Your objective
Copy nothing from the entries below except the lines from the one containing "LAK predicts that" through the one containing "PBE+U predicts that cubic", and copy those exactly.

[[ Material provided open ]]

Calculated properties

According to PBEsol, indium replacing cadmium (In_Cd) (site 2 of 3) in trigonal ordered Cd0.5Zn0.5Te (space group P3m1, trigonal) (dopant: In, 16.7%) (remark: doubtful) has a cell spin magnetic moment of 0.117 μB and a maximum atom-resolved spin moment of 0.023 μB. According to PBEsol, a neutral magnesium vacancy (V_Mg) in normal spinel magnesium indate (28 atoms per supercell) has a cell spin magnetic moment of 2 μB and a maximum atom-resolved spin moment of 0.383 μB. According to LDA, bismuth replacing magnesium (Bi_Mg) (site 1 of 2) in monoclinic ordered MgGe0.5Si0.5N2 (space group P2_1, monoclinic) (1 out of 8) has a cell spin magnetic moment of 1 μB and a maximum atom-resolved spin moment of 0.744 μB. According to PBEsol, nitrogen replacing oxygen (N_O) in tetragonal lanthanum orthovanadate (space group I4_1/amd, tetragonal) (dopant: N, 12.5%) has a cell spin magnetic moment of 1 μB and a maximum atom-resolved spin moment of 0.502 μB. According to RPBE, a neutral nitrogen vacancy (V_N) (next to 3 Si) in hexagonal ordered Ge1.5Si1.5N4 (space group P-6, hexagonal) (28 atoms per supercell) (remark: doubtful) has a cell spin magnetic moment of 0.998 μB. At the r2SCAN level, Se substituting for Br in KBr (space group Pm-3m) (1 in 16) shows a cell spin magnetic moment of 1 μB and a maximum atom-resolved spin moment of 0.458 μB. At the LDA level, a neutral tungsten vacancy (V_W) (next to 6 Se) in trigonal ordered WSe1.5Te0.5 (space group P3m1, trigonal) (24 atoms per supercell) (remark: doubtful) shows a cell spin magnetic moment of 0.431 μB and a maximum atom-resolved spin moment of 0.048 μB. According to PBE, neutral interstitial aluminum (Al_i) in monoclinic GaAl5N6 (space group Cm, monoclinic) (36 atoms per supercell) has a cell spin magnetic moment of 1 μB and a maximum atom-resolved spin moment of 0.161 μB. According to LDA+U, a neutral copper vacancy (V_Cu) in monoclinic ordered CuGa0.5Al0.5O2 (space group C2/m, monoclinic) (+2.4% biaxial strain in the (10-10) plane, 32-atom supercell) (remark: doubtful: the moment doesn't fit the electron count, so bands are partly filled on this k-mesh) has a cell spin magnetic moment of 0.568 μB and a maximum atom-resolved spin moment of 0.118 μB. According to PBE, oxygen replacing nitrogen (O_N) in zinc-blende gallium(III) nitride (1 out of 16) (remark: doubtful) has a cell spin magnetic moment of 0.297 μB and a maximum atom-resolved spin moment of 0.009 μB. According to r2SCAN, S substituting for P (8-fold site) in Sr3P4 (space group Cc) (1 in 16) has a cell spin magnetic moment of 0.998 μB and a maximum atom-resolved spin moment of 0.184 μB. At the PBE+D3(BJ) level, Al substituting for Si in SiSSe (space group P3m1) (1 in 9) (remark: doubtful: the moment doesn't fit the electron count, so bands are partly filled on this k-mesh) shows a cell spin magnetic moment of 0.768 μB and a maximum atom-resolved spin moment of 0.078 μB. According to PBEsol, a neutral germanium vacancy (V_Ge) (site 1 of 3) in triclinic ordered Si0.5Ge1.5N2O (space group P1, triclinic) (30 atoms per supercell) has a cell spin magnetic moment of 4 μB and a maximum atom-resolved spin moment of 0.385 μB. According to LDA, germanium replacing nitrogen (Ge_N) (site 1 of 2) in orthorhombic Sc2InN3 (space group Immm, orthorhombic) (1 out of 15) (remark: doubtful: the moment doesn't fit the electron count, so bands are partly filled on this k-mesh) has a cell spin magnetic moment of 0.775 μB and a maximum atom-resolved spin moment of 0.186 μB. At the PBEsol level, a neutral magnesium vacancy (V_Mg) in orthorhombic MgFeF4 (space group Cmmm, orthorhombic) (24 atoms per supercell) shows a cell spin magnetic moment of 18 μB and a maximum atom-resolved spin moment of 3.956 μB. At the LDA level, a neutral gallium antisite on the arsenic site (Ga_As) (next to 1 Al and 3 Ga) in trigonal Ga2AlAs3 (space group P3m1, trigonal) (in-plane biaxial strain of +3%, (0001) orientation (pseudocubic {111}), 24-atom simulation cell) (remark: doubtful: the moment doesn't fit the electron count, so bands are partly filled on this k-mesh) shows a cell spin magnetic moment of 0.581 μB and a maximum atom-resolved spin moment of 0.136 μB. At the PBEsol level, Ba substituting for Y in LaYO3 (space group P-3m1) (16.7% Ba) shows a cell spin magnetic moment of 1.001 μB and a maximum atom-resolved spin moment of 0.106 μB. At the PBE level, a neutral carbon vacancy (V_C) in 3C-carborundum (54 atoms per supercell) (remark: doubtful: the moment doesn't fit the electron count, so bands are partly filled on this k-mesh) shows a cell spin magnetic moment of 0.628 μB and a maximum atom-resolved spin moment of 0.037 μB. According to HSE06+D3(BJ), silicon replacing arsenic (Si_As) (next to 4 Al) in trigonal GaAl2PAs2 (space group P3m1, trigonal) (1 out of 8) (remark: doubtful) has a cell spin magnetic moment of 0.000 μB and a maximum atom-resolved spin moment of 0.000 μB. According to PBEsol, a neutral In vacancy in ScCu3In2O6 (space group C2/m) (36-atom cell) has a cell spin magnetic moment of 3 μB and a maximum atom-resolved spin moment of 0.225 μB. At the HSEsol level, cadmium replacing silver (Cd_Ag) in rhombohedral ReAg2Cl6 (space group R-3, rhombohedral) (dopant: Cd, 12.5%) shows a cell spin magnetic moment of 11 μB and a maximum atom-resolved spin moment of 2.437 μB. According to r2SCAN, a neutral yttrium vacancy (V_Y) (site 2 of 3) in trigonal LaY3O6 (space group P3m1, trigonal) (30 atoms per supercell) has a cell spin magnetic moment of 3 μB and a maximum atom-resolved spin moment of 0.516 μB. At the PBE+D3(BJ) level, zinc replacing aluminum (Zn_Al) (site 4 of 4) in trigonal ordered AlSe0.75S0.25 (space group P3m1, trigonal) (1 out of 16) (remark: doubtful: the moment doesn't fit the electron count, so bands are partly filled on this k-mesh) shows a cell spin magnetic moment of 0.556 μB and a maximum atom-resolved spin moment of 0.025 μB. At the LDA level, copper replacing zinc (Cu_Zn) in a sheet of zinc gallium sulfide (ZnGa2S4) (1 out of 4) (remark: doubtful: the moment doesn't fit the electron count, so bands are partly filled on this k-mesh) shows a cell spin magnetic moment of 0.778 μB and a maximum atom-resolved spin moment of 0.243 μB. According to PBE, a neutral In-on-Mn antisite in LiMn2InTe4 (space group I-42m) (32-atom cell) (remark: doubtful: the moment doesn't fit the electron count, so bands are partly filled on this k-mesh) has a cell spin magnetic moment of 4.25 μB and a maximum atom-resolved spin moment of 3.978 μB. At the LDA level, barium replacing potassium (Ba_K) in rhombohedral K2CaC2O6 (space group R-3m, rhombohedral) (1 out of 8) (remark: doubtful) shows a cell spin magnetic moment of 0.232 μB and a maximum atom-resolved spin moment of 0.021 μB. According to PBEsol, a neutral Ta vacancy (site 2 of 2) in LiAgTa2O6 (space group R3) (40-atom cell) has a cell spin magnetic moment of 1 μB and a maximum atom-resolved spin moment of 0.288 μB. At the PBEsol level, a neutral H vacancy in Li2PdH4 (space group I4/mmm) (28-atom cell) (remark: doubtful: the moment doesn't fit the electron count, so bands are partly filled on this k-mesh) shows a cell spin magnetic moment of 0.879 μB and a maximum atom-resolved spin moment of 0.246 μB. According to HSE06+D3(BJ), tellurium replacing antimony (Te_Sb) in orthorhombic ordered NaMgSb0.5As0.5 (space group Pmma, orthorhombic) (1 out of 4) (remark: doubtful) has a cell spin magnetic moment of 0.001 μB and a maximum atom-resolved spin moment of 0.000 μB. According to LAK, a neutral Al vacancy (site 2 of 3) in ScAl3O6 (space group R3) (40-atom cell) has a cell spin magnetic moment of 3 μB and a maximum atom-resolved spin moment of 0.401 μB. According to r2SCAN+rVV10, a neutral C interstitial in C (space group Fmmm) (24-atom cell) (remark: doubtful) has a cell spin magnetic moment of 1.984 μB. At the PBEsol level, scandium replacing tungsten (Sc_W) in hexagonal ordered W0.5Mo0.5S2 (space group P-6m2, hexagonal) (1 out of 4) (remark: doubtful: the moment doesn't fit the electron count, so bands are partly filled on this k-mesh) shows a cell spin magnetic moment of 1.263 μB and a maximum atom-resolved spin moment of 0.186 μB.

[[ Material provided closed ]]
[[ Material provided open ]]

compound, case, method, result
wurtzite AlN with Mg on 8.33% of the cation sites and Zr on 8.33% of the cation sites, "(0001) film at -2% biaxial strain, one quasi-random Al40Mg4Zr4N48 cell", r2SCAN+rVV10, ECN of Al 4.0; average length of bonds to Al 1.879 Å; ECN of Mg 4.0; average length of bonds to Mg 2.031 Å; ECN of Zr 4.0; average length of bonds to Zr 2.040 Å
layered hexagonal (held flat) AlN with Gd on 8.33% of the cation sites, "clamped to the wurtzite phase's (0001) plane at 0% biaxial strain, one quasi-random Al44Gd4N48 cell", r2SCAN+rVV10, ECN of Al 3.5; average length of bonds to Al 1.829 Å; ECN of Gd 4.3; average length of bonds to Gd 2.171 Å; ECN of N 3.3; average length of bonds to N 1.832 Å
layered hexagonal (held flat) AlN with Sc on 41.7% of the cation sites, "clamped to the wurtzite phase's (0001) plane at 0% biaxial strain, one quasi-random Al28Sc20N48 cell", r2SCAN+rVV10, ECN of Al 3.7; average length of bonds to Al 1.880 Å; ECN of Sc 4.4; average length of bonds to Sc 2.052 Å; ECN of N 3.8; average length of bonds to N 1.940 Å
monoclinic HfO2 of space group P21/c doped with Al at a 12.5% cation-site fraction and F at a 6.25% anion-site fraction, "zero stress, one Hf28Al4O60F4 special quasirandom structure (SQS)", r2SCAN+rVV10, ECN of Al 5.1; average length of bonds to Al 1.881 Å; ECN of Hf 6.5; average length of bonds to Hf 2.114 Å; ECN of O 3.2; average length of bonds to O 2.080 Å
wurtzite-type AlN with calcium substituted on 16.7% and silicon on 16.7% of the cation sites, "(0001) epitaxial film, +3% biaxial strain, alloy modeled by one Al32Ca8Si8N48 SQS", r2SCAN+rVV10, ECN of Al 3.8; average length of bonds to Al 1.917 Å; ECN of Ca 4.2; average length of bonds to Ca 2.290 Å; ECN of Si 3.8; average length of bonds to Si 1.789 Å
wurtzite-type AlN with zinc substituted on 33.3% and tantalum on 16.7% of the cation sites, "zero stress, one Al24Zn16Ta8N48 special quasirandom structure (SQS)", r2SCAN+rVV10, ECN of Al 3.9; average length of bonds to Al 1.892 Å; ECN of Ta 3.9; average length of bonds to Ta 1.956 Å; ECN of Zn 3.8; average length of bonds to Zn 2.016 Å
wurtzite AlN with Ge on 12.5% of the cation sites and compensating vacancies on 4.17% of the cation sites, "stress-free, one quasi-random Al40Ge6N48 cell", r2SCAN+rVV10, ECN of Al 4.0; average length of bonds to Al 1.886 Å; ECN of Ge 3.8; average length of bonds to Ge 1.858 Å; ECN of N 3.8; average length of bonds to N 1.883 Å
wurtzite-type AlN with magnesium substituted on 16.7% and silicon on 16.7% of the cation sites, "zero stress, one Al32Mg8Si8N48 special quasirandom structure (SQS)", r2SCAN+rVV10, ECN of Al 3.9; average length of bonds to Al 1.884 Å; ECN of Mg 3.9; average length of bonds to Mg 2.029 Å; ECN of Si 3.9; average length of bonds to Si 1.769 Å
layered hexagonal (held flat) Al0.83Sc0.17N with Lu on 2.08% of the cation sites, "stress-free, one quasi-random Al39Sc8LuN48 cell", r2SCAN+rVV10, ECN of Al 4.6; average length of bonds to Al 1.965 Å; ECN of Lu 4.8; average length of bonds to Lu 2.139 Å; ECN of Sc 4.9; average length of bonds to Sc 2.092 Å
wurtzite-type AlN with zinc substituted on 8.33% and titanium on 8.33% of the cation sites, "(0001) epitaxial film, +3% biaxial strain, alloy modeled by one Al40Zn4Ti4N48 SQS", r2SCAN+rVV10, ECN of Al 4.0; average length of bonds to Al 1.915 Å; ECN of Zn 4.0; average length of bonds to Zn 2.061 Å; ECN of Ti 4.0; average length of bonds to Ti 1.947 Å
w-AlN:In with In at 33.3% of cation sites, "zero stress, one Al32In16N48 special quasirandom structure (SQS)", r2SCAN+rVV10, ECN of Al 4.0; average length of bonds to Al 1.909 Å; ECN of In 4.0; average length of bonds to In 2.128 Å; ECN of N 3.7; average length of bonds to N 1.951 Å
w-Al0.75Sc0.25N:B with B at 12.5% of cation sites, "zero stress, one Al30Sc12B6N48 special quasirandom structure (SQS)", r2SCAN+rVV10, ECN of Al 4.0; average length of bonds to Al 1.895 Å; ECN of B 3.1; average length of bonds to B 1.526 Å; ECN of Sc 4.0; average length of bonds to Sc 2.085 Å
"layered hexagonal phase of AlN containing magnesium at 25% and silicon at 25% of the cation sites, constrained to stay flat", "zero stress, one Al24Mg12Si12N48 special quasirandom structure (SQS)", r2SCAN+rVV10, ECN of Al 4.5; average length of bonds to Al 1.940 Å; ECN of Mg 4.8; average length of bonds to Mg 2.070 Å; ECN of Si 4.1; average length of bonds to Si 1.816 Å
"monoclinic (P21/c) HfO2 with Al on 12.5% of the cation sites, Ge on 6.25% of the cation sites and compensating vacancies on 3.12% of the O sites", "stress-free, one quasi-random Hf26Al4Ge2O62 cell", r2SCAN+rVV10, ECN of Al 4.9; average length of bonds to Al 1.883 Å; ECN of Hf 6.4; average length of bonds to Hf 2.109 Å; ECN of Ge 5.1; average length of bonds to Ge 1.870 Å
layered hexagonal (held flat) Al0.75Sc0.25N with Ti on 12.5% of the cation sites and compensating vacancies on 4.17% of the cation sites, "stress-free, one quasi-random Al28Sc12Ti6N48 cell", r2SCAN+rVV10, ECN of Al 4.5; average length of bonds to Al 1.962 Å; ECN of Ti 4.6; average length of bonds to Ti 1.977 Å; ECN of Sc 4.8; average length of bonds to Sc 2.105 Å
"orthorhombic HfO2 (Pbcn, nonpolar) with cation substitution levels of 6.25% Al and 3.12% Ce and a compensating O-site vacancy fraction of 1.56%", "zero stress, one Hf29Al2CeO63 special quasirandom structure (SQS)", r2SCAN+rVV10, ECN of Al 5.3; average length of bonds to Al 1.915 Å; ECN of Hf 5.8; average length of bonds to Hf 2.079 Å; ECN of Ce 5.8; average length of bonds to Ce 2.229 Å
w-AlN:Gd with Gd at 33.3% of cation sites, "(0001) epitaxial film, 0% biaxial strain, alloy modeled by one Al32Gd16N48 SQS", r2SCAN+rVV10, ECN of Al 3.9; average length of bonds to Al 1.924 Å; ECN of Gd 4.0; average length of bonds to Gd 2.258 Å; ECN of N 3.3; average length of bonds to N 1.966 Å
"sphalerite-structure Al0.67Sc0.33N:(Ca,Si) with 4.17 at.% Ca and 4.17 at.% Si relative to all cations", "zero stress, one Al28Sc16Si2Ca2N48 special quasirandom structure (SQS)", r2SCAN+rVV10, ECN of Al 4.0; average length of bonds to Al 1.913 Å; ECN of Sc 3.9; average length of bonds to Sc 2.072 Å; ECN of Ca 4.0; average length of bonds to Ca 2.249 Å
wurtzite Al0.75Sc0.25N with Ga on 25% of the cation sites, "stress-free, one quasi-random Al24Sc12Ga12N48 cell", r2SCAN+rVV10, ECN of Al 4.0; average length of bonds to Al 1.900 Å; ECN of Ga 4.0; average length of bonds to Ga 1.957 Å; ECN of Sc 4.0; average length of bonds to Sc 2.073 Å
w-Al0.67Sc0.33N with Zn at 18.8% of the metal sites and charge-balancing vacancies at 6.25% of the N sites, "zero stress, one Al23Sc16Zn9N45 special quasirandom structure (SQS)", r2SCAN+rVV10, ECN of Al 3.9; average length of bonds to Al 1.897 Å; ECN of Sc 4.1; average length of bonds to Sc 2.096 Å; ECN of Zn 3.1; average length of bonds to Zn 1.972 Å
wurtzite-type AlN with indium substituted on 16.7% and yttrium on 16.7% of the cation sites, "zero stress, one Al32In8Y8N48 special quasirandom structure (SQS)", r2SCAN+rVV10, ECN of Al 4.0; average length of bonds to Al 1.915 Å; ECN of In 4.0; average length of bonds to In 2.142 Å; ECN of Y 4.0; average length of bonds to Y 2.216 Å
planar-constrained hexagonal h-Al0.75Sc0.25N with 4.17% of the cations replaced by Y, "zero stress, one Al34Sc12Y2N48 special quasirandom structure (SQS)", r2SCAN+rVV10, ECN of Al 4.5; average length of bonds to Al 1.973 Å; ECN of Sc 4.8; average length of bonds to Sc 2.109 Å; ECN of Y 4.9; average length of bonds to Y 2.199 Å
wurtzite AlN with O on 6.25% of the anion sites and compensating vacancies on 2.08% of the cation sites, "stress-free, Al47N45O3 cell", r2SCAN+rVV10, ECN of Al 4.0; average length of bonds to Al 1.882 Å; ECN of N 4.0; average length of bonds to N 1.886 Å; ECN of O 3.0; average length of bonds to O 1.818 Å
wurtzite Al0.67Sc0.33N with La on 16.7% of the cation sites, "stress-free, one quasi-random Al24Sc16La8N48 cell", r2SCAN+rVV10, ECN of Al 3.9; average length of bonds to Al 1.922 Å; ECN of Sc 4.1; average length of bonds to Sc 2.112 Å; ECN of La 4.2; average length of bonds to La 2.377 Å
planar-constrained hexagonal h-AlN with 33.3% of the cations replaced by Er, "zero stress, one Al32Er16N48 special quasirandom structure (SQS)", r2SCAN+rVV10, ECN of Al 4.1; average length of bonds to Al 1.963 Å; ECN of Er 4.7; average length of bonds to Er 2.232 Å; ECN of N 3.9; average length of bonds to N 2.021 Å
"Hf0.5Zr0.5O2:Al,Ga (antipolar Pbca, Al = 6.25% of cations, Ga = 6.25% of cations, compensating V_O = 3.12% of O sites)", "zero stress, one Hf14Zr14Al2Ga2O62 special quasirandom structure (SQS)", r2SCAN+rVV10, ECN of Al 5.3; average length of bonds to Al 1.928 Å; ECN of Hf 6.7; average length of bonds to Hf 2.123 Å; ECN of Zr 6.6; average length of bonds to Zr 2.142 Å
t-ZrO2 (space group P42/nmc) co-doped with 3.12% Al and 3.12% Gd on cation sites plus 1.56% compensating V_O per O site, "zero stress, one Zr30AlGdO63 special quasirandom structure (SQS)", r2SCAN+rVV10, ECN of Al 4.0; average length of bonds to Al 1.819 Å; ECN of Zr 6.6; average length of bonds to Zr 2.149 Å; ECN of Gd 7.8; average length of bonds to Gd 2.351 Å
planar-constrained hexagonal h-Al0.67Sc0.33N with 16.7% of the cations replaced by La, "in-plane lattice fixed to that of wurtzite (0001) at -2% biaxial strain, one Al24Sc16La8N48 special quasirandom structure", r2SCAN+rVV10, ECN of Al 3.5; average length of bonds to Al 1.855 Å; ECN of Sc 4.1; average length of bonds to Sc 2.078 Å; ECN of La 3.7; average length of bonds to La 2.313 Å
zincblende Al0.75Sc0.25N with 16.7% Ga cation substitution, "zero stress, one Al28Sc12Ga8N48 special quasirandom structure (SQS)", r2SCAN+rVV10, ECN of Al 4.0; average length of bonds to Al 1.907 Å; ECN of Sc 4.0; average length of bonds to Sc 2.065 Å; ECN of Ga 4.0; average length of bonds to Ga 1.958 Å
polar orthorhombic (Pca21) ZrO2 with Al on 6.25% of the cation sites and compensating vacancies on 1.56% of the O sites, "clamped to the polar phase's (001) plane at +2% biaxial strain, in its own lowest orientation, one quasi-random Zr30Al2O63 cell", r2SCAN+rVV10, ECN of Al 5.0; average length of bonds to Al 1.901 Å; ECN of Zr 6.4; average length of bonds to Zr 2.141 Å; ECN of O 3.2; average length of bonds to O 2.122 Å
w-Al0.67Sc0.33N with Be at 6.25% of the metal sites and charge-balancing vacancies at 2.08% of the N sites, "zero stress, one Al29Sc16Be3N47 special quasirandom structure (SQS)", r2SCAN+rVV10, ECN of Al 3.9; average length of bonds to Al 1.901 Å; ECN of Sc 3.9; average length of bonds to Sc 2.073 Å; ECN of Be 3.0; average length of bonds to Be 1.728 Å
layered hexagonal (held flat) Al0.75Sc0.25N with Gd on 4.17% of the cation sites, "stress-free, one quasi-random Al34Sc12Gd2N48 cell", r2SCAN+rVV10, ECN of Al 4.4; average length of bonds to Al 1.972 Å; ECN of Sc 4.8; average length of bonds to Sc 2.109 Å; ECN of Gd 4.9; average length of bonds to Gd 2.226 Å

[[ Material provided closed ]]
[[ Material provided open ]]

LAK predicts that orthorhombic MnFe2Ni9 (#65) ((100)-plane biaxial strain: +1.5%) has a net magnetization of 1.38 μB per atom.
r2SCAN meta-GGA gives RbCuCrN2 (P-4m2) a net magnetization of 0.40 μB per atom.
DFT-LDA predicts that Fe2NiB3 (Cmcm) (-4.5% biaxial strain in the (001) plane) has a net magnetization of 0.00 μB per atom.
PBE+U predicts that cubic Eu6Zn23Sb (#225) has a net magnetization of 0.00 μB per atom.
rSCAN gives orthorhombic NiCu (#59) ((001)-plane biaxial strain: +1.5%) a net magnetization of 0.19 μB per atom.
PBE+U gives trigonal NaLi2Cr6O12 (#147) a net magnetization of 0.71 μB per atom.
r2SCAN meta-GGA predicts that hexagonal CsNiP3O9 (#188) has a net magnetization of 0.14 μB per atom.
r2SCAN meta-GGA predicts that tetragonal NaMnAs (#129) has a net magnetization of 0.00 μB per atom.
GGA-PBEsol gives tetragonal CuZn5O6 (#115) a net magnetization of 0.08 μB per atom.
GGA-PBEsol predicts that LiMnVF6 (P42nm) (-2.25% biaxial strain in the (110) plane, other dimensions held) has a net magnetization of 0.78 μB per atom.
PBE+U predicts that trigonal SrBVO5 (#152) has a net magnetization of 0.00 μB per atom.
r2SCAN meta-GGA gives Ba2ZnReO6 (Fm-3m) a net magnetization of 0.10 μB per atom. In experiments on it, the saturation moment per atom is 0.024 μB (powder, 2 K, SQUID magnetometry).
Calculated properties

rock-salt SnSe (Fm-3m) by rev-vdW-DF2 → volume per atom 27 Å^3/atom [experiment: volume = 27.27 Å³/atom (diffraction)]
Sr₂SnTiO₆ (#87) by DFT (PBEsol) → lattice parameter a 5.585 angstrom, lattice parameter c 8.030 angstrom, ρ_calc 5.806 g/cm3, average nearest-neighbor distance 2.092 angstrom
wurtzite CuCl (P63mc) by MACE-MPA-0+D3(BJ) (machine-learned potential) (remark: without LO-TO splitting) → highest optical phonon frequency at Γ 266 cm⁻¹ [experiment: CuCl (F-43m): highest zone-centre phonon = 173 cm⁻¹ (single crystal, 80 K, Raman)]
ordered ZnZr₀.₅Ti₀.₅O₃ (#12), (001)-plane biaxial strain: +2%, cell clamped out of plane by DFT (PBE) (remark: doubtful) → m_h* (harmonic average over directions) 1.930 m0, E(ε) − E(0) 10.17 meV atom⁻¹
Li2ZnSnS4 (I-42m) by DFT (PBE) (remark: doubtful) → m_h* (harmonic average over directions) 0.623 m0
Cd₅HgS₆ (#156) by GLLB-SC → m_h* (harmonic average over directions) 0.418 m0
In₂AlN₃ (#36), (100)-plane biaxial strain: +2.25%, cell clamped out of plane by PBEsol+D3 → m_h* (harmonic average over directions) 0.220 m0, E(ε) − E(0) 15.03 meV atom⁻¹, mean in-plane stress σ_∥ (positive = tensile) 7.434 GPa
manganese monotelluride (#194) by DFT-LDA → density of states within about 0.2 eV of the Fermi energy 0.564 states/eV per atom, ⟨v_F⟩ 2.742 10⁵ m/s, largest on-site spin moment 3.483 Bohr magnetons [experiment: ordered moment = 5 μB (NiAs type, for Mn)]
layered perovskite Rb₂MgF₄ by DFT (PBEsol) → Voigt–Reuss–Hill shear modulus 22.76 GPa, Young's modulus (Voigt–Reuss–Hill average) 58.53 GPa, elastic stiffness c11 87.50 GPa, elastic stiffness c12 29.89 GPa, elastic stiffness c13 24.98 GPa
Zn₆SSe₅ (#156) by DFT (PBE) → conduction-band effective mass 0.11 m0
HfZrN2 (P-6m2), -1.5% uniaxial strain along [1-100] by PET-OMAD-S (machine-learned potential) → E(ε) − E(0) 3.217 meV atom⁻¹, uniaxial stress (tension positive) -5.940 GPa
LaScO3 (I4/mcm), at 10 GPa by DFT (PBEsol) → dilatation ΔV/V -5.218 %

[[ Material provided closed ]]

Output
LAK predicts that orthorhombic MnFe2Ni9 (#65) ((100)-plane biaxial strain: +1.5%) has a net magnetization of 1.38 μB per atom.
r2SCAN meta-GGA gives RbCuCrN2 (P-4m2) a net magnetization of 0.40 μB per atom.
DFT-LDA predicts that Fe2NiB3 (Cmcm) (-4.5% biaxial strain in the (001) plane) has a net magnetization of 0.00 μB per atom.
PBE+U predicts that cubic Eu6Zn23Sb (#225) has a net magnetization of 0.00 μB per atom.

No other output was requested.